*** Opening TEXT SECTION ***
Iran’s expanding influence on the neighboring countries could be a problem. The country supports Shiite militiamen that are spread all the way from Lebanon to Syria and Iraq. The first sign of aggression might be the rocket attack in the Golan Heights. Iran aimed the barrage at Israeli positions. Early Thursday, Israel released a wave of missile strikes as a response.

Potential War Zones

THE GOLAN HEIGHTS AND SYRIA

Iran built a network of militias during the civil war in Syria. Trainers, experts, commanders, and elite Revolutionary Guards are based all over the country. This might be a concern for Israel since this is the potential battlefield.

The main concern for Israel, however, is southern Syria, near the Golan Heights. Teheran boosted its presence here over the years and is a potential target for the rocket attacks.

SAUDI ARABIA AND YEMEN

The war that’s happening in Yemen is considered a battle between Iran and Saudi Arabia. This is yet another potential zone where Teheran could hurt its enemies.
*** Closing TEXT SECTION ***
### ACTION ITEM:
Extract every country name from the text on Iran's influence above. List each once, in order of first occurrence.
*** Opening SOURCE MATERIAL ***
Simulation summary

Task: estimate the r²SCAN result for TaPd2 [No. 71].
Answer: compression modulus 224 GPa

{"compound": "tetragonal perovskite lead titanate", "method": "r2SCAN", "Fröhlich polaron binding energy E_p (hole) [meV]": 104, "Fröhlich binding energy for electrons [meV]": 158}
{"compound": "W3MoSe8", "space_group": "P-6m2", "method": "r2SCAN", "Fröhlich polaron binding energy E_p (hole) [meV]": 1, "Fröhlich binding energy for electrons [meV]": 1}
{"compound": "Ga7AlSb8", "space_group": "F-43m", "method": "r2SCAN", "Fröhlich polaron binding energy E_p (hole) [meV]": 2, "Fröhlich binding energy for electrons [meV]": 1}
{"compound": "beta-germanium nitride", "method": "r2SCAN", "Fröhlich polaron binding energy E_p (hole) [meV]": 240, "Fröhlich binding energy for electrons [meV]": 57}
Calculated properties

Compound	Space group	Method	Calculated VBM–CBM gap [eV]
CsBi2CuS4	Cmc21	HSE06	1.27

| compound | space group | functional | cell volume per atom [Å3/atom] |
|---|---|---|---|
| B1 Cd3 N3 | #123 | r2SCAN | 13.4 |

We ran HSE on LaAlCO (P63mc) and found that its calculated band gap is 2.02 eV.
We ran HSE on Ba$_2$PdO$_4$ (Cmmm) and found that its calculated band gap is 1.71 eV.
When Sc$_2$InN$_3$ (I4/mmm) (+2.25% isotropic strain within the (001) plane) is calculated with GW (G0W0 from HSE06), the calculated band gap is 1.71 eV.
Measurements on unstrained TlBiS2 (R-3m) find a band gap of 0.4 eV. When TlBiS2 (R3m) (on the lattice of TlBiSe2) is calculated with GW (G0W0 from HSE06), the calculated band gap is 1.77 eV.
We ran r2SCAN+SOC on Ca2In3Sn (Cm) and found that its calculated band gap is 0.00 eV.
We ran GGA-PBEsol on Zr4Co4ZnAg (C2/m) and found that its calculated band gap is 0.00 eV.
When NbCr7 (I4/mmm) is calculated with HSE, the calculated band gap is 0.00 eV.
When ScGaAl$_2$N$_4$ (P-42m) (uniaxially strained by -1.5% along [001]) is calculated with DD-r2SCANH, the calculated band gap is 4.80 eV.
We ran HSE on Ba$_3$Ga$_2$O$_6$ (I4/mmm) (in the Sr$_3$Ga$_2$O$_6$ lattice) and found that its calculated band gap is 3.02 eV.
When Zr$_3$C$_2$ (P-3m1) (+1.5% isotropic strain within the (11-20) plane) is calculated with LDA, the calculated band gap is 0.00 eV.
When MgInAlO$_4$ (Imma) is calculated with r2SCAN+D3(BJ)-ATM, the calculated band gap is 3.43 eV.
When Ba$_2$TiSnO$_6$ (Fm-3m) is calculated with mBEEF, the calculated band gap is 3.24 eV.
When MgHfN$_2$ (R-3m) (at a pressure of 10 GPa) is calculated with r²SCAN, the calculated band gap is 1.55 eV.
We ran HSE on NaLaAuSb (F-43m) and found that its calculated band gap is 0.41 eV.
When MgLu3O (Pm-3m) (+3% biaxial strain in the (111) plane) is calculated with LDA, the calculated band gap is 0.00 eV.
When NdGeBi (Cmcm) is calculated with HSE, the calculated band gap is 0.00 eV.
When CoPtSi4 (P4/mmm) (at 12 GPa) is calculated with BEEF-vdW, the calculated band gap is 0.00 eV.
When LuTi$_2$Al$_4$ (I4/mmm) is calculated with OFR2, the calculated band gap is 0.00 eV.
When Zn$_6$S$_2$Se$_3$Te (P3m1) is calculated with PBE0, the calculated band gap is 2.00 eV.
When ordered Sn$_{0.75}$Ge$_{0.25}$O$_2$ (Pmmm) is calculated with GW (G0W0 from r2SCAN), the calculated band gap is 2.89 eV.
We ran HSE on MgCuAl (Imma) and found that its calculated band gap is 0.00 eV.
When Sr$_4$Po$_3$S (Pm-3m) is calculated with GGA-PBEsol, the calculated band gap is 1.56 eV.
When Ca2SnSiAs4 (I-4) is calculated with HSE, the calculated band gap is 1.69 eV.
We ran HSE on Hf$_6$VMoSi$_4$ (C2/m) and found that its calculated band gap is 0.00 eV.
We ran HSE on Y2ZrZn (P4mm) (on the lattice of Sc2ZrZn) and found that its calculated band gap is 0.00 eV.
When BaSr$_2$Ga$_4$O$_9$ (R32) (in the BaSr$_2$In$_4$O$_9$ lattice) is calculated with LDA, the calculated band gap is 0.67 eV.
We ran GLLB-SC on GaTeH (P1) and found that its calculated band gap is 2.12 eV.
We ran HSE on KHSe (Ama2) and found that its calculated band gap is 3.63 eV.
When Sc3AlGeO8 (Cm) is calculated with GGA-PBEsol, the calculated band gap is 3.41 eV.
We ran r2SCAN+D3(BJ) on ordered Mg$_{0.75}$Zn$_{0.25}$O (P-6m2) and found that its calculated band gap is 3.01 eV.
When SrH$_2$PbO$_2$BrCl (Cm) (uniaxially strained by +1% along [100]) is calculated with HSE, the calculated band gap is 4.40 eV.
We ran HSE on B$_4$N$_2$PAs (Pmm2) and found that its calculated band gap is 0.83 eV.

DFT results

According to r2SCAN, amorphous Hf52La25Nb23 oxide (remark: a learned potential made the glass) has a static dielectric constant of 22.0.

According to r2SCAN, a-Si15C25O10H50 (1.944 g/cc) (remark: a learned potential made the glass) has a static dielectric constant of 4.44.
*** Closing SOURCE MATERIAL ***
### WRITTEN ANSWER:
Iran, Lebanon, Syria, Iraq, Israel, Saudi Arabia, Yemen